We are more compassionate than a government that lets veterans sleep on our streets and families slide into poverty -- that sits -- that sits on its hands while a major American city drowns before our eyes.

Tonight -- tonight, I say to the people of America, to Democrats and Republicans and independents across this great land: enough! This moment -- this moment, this election, is our chance to keep, in the 21st century, the American promise alive, because next week in Minnesota the same party that brought you two terms of George Bush and Dick Cheney will ask this country for a third.

And we are here -- we are here because we love this country too much to let the next four years look just like the last eight. On November 4th -- on November 4th we must stand up and say: "Eight is enough."
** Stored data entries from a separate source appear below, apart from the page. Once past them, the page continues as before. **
First-principles data

compound & space group & system & method & remark & result \\
\hline
CaCdTi2O6 & R3, #146 & neutral O vacancy (V_{O}) & r2SCAN meta-GGA & - & total magnetic moment change ΔM upon vacancy formation 0.00 μ_B \\
BaCaGa$_4$O$_8$ & Imm2 & (100) face & r2SCAN+rVV10 & from the mean of two faces 1.3 eV apart & χ (semilocal DFT) 2.60 eV; semi-local DFT ionization potential (IP) 6.40 eV \\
Calculated properties

formula, space group, case, method, calculated minimum direct band gap [eV], measured
InNaS2, "R-3m, #166", +2.4% biaxial strain in the (0001) plane, HSE06, 2.825, -
kyanite (Al2SiO5), P-1, at 3 GPa, HSEsol, 7.915, "Al2SiO5 (kyanite, P-1) at ambient pressure: band gap 9.4 eV (300 K, normal-incidence specular reflectance)"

crystal	system	method	remark	NQCC C_Q for ¹⁷O [MHz]
low-density a-InGaZnO4 (ρ = 4.75 g/cm³)	O atom (bonded to 2 Ga and 1 Zn at 1.83 to 1.99 Å) (the lower in coupling of 2 such), no defects, quench #1	r²SCAN with semicore states	such values missed their lab check; a learned potential made the glass	4.77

Now -- now, let me -- let -- let there be no doubt. The Republican nominee, John McCain, has worn the uniform of our country with bravery and distinction, and for that we owe him our gratitude and our respect. And next week, we'll also hear about those occasions when he's broken with his party as evidence that he can deliver the change that we need.

But the record's clear: John McCain has voted with George Bush 90 percent of the time. Senator McCain likes to talk about judgment, but really, what does it say about your judgment when you think George Bush has been right more than 90 percent of the time? I don't know about you, but I'm not ready to take a 10 percent chance on change.

The truth is, on issue after issue that would make a difference in your lives -- on health care and education and the economy -- Senator McCain has been anything but independent. He said that our economy has made "great progress" under this president. He said that the fundamentals of the economy are strong. And when one of his chief advisers -- the man who wrote his economic plan -- was talking about the anxieties that Americans are feeling, he said that we were just suffering from a "mental recession," and that we've become, and I quote, "a nation of whiners."

A nation of whiners. Tell that to the proud auto workers at a Michigan plant who, after they found out it was closing, kept showing up every day and working as hard as ever because they knew there were people who counted on the brakes that they made. Tell that to the military families who shoulder their burdens silently as they watch their loved ones leave for their third or fourth or fifth tour of duty. These are not whiners. They work hard, and they give back, and they keep going without complaint. These are the Americans that I know.

Now, I don't believe that Senator McCain doesn't care what's going on in the lives of Americans. I just think he doesn't know. Why else would he define middle class as someone making under $5 million a year? How else could he propose hundreds of billions in tax breaks for big corporations and oil companies but not one penny of tax relief to more than 100 million Americans? How else could he offer a health-care plan that would actually tax people's benefits, or an education plan that would do nothing to help families pay for college, or a plan that would privatize Social Security and gamble your retirement?

It's not because John McCain doesn't care. It's because John McCain doesn't get it.

For over two decades -- for over two decades, he's subscribed to that old, discredited Republican philosophy: Give more and more to those with the most, and hope that prosperity trickles down to everyone else. In Washington, they call this the ownership society, but what it really means is that you're on your own. Out of work? Tough luck; you're on your own. No health care? The market will fix it; you're on your own. Born into poverty? Pull yourself up by your own bootstraps, even if you don't have boots. You are on your own.